12) CI/CD & Promotion

12.1 GitHub Actions (sketch)

name: cluedin-pipelines
on: [push, pull_request]
jobs:
  validate:
    runs-on: ubuntu-latest
    steps:
      - uses: actions/checkout@v4
      - run: ./tools/validate-config.sh   # lint YAML/JSON
      - run: pytest -q                    # unit tests
  deploy-staging:
    needs: validate
    if: github.ref == 'refs/heads/main'
    steps:
      - run: ./tools/apply.sh env/test
  deploy-prod:
    needs: deploy-staging
    steps:
      - run: ./tools/apply.sh env/prod    # change window only

12.2 Release Notes

  • Summarize mapping/cleaning/export diffs, risk, rollback, owners, metrics to watch.

13) Security Essentials

  • Least privilege scopes for tokens; rotate ≤ 90 days.
  • Secrets in vaults, never in code or logs.
  • Mask PII by default in non‑prod and in AI prompts.
  • Validate webhook signatures and protect endpoints with allowlists.
  • Log who, what, where (IP), and when for sensitive ops.

14) Performance & Cost

  • Prefer Parquet for batch; partition by date/time.
  • Tune batch size and parallelism; avoid tiny files.
  • Cache reference data; precompute hot aggregates.
  • Run heavy dedup or fuzzy steps off‑peak.

15) Cookbooks

15.1 Build an Ingestion Microservice (Node.js)
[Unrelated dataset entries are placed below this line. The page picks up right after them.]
{"compound": "rock-salt ZrN", "space_group": "#225", "method": "DFT-LDA", "B0 [GPa]": 284, "lab value": "bulk modulus 248 GPa"}
{"compound": "L12 Pt3Ga", "method": "SevenNet-l3i5 (machine-learned potential)", "B0 [GPa]": 217}
{"compound": "hafnium tantalum chromium carbide (Hf2Ta3CrC6)", "space_group": "#8", "method": "MACE-MPA-0 (machine-learned potential)", "B0 [GPa]": 295}
{"compound": "Ti2Zr2MoC5", "space_group": "R3m", "method": "MACE-MPA-0 (machine-learned potential)", "B0 [GPa]": 256}
{"compound": "AgInSTe", "space_group": "#24", "method": "PBE+D3", "B0 [GPa]": 49}
{"compound": "B1 MgTe", "system": "started as P3221", "method": "PET-MAD-S 1.6+D3(BJ) (machine-learned potential)", "B0 [GPa]": 47}
{"compound": "cadmium mercury selenide (CdHgSe2)", "space_group": "#115", "method": "CHGNet 0.3.0 (machine-learned potential)", "B0 [GPa]": 42}
{"compound": "gallium aluminum sulfide (GaAlS3)", "space_group": "#12", "method": "MACE-MPA-0+D3(BJ) (machine-learned potential)", "B0 [GPa]": 84}
{"compound": "MoTi3Si4", "space_group": "Pmmm", "method": "DFT (PBEsol)", "B0 [GPa]": 158}
{"compound": "Co-Ni-Cu compound Co3NiCu4", "space_group": "#5", "method": "EAM (force field)", "B0 [GPa]": 141}
{"compound": "Ga2AlSbAs2", "space_group": "P3m1", "method": "DFT (PBEsol)", "B0 [GPa]": 61}
{"compound": "W-Pt-Ag compound W6PtAg", "space_group": "#200", "method": "EAM (force field)", "B0 [GPa]": 306}
{"compound": "LaIn2SiGe", "space_group": "I4mm", "method": "SevenNet-0 (machine-learned potential)", "B0 [GPa]": 55}
{"compound": "indium scandium oxide (InScO3)", "space_group": "#156", "method": "SevenNet-l3i5 (machine-learned potential)", "B0 [GPa]": 121}
{"compound": "Cd3HgS3Se", "space_group": "Pm", "method": "Stillinger-Weber (force field)", "B0 [GPa]": 60}
{"compound": "antifluorite Be2C", "method": "PET-MAD-S 1.6 (machine-learned potential)", "B0 [GPa]": 177}
{"compound": "Hf2ZrTiS8", "space_group": "P2/m", "method": "SevenNet-0+D3(BJ) (machine-learned potential)", "B0 [GPa]": 45}
{"compound": "copper oxide (Cu2O)", "space_group": "#224", "method": "DFT-LDA", "B0 [GPa]": 140, "lab value": "bulk modulus 111.96 GPa (Cu2O type, adiabatic, Hill average from single-crystal elastic constants, ultrasonic pulse)"}
{"compound": "Ge8S3Se5", "space_group": "C2/m", "method": "PET-OMat-S (machine-learned potential)", "B0 [GPa]": 57}
{"compound": "fcc Ir", "method": "DFT (PBEsol)", "B0 [GPa]": 387, "lab value": "bulk modulus 355 GPa"}
{"compound": "Ga3As2Sb", "space_group": "#119", "method": "DFT (PBEsol)", "B0 [GPa]": 63}
{"compound": "lithium gallium tin oxide (LiGaSn2O6)", "space_group": "#146", "method": "SevenNet-0 (machine-learned potential)", "B0 [GPa]": 133}
{"compound": "calcium zinc tin oxide (Ca8ZnSnO10)", "space_group": "#166", "method": "MACE-MPA-0 (machine-learned potential)", "B0 [GPa]": 109}
{"compound": "FeSb3 skutterudite", "system": "on the lattice of RhSb3", "method": "SevenNet-0 (machine-learned potential)", "B0 [GPa]": 58, "lab value": "FeSb3 (skutterudite (CoAs3 type), Im-3): bulk modulus 86 GPa (powder, high-pressure XRD)"}
{"compound": "titanium zirconium vanadium silicide (Ti2ZrVSi4)", "space_group": "#47", "method": "PET-OMAD-S (machine-learned potential)", "B0 [GPa]": 135}
{"compound": "InGa3Al2N6", "space_group": "Cm", "method": "PET-OMAD-S (machine-learned potential)", "B0 [GPa]": 176}
{"compound": "EuPbSeTe", "space_group": "R3m", "method": "SevenNet-0 (machine-learned potential)", "B0 [GPa]": 39}
{"compound": "Ca6BiSiN2", "space_group": "Fm-3m", "method": "DFT (PBEsol)", "B0 [GPa]": 61}
{"compound": "vanadium tantalum germanide (VTaGe4)", "space_group": "#26", "method": "PET-OMat-S (machine-learned potential)", "B0 [GPa]": 137}
{"compound": "Ge5Si7", "space_group": "#156", "method": "SevenNet-l3i5 (machine-learned potential)", "B0 [GPa]": 82}
{"compound": "strontium niobium zirconium oxide (Sr2NbZrO6)", "space_group": "#123", "method": "SevenNet-0 (machine-learned potential)", "B0 [GPa]": 157}
{"compound": "CSiO4", "space_group": "#216", "method": "DFT (PBEsol)", "B0 [GPa]": 185}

According to DFT (r2SCAN), an O atom (bonded to 1 In and 3 Zn; 3.56 Å from the defect) at an O vacancy (charge +2; the missing O was bonded to 1 In and 3 Zn; nearest metals Zn at 2.3 Å, Zn at 2.3 Å, Zn at 2.5 Å, In at 2.5 Å and Zn at 3.0 Å) in amorphous InZnO_x (In/Zn = 1/1) (remark: such values missed their lab check; a learned potential made the glass) has a ¹⁷O QCC (C_Q) of 2.20 MHz and an electric field gradient asymmetry parameter of 0.22.

At the one-shot HSE06 on r2SCAN+rVV10 orbitals and geometries level, a free-standing (011) slab of antipolar orthorhombic (Pbca) ZrO2 with 8 cation layers (indexed on a 10.1 × 5.3 × 5.1 Å cell, with 3 H2O taken up on each face per 74 Å² cell) (remark: not checked against measurements; sensitive to the arrangement of H; the k-mesh can miss a band edge) shows an IE (higher-E_vac face) of 7.43 eV, an IP (surface with the lower vacuum level) of 7.40 eV, an electron affinity Eea of the termination with the higher vacuum energy of 1.92 eV, an electron affinity χ at the face with the lower vacuum level of 1.89 eV and a calculated band gap (counting any surface states) of 5.51 eV.

At the r2SCAN+rVV10 level, the reaction Si-O + HF → Si-F + H-O of one molecule with one Si-O bond in amorphous phase of Hf2Si2O5N2 (at one 1.68 Å bond picked as typical, with the attacked Si bonded to 2 O and 2 N, and the leaving O to 1 Si and 2 Hf at angles of 92° and 127° to the bond) (remark: this method missed its lab check on reaction energies; a learned potential made the glass; other bonds change too; the search is unsure in glasses with a metal; the attacked bond doesn't fully break) shows a ΔGr (T = 25 °C, pi = 1 bar for every gas) of 0.21 eV, a ΔGr (T = 400 °C, pi = 1 bar for every gas) of 0.78 eV and a ΔGr (T = 900 °C, pi = 1 bar for every gas) of 1.52 eV.

At the PBEsol + Landauer transport level, Ti substituting for Sc at the Σ5 (310)[001] symmetric tilt grain boundary in L12 Al3Sc (0.95 solute atoms per nm²) (remark: the same calculation in r2SCAN missed its lab check on pure metals' clean boundaries; may not be converged) shows an impurity-induced excess boundary resistance (resistance × area) of -0.040 fΩ m², a RA of 1.72 fΩ m², an average electron reflection coefficient of 50.0 % and a ballistic Landauer conductance per unit area of 0.2905 ×10¹⁵ S/m².

According to rev-vdW-DF2, the reaction MoO2(C2H4)Br* → MoO2Br* + C2H4* on Mo(110) (remark: this method missed its lab check) has an energy barrier for the surface reaction from the adsorbed initial state of 0.49 eV.

At the RPBE on rescaled r2SCAN geometries level, a free-standing [110] nanowire (d = 1.26 nm) of tungsten silicide in I4/mmm (42 atoms per repeat, as W14Si28) (remark: functionals differ widely on its moments; its moments gain little, and may vanish with more k-points) shows a highest atom-resolved magnetic moment of 0.27 Bohr magnetons, a lowest site magnetic moment (largest moment taken as positive) of -0.01 Bohr magnetons and a net magnetic moment per 42-atom cell (sum of atomic moments) of 0.48 Bohr magnetons.

According to DD-r2SCAN, Ni on Si's site in 3C-SiC in F-43m (net spin 0 μB at charge +2 and 1 μB at charge +1) (remark: such barriers missed their lab check, and real ones can be far lower) has a classical h⁺ capture barrier (CCD curve crossing, q_initial = +1) of 0.00 eV and a Marcus-theory energy barrier to hole capture, initial charge +1 of 0.00 eV.

At the ωB97M-V/C-PCM//B3LYP-D4 level, F⁻-induced Si–Sn bond scission in the SiGeSn model cluster SiH3-SnH3 in water (3 further explicit waters, etchant at 1 mol/L, associative path) (remark: this method missed its lab check; the change with temperature is unreliable) shows a log10 of the Eyring rate constant per bond (s⁻¹) at 80 °C and 1 M etchant of 4.1.

At the r2SCAN-D4//rev-vdW-DF2 level, gaseous NbBr5 in the saturated vapor over solid Nb2Br10 (molecular crystal, space group P-1, 1 formula unit per primitive cell) (remark: the same calculation in rev-vdW-DF2 missed its lab check on differences between like compounds; melting and decomposition are ignored) shows a gas-phase mole fraction at the 1 Torr saturation temperature of 1.

According to r2SCAN+rVV10//rev-vdW-DF2, the reaction AlClI* → AlCl* + I* on Al/Ni-terminated NiAl(110) (remark: this method puts whole depositions too far uphill) has an energy change of the surface reaction, each species adsorbed on its own of -0.27 eV.

At the ωB97M-V//ωB97X-D3(BJ) level, the gas-phase dissociative electron attachment e⁻ + SiF3(OtBu) → SiF3 + OtBu⁻ (remark: not checked against measurements) shows a thermochemical threshold Eth(0 K) of 3.77 eV.

According to ωB97M-V/SMD//B3LYP-D4 with no outer waters, the complexation reaction [SiF(OH)3] + HF ⇌ [SiF2(OH)2] + H2O in aqueous medium (remark: not checked against measurements, and ωB97M-V/SMD's mean absolute error on binding constants is 8.1 log units) has a logarithm of the equilibrium constant (log_10 K) at 25 °C of 4.7 and a standard Gibbs free energy of reaction at 25 °C of -27.1 kJ mol⁻¹.

At the DFT (r2SCAN) level, annealed hcp Ru(11-20) surface with 7.5 randomly deposited C atoms per nm² (mean of 2 samples, 80 Å² surface cell) shows a mean Ru–C bond distance across the interface between added atoms and substrate of 2.08 angstrom.

At the ωB97M-V/SMD//B3LYP-D4 level, HCl-induced splitting of Ge(OH)3-OGeH3 (GeO2 model cluster) at its Ge–O bond under aqueous conditions (3 further explicit waters, etchant at 1 mol/L, its parts already together, associative path) (remark: this method missed its lab check) shows a largest free energy barrier at 25 °C measured from the reactants or any preceding minimum of 25.6 kJ mol⁻¹ and a lg(k/s⁻¹) per bond from Eyring theory at 25 °C and c(preassociated etchant) = 1 mol/L of 8.3.

At the rev-vdW-DF2 with HSE06 band edges level, an interstitial Ti atom in hafnium dioxide in P4_2/nmc (with the pure elements as reservoirs) (remark: a lower state may be missing; not checked against measurements) shows a formation energy ΔEf with the Fermi level at the center of the bandgap of 0.20 eV and a thermodynamically stable charge state at EF = E_VBM + Eg/2 of 4 e.

At the DFT (r2SCAN) level, ThCr2Si2-type ScCo2Si2 (remark: not checked against measurements) shows an open-sheet share of the Fermi surface area of 65 % and a closed hole pocket share of the Fermi surface area of 35 %.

  1. Read from CRM API delta endpoint.
  2. Transform minimal fields; add updated_at.
  3. POST to /api/ingest with retries+DLQ.
  4. Emit metrics and pass X-Correlation-Id.

15.2 Export‑Driven Reverse ETL (Python)

  1. Poll /api/exports/runs?name=contacts_v1&status=success.
  2. Diff changed rows since last watermark.
  3. Upsert to downstream SaaS/CX via their API.
  4. Log audit record with counts and latency.

15.3 Webhook to Teams

  • Register export.succeeded webhook.
  • Verify HMAC, format message card, post to Teams webhook URL.

15.4 Backfill CLI

  • Accept start/end timestamps and entity type.
  • Read source snapshots; push batches with rate limit and progress bar.
  • Tag runs with correlation_id and write a resumable state file.

16) Templates

16.1 .env.example

CLUE_HOST=https://your-cluedin-host
CLUE_TOKEN=
LOG_LEVEL=info

16.2 Makefile

lint: ; ./tools/validate-config.sh
test: ; pytest -q
run:  ; node src/index.js

16.3 Dockerfile (Node)

FROM node:20-alpine
WORKDIR /app
COPY package*.json ./
RUN npm ci --omit=dev
COPY . .
CMD ["node","src/index.js"]

17) Troubleshooting

401/403: token scope/expiry; SSO group‑to‑role mapping.
429: respect Retry-After; backoff with jitter; reduce concurrency.
Schema null explosion: check mapping field paths and cleaning order.
Webhook storms: dedupe by event id; idempotent handlers; collapse alerts.
Export drift: switch to staging export; diff schemas; version bump if breaking.


18) Operating Rhythm

Daily: glance pipeline health, DLQ, last export run, top errors.
Weekly: ship 1–2 improvements; tighten tests; review costs.
Monthly: token/secrets rotation; access review; deprecate old exports.


19) Definition of Done (Dev)

  • Config in repo with PR review & audit links.
  • Staging run green; prod run green ×3.
  • DQ metrics same or better.
  • Runbook updated; alert routed; rollback noted.

You’re set: build producers and consumers, codify mapping/cleaning/validations, leverage AI Agents with guardrails, program the dedup lifecycle, observe everything, and ship safely with versioned exports and CI/CD.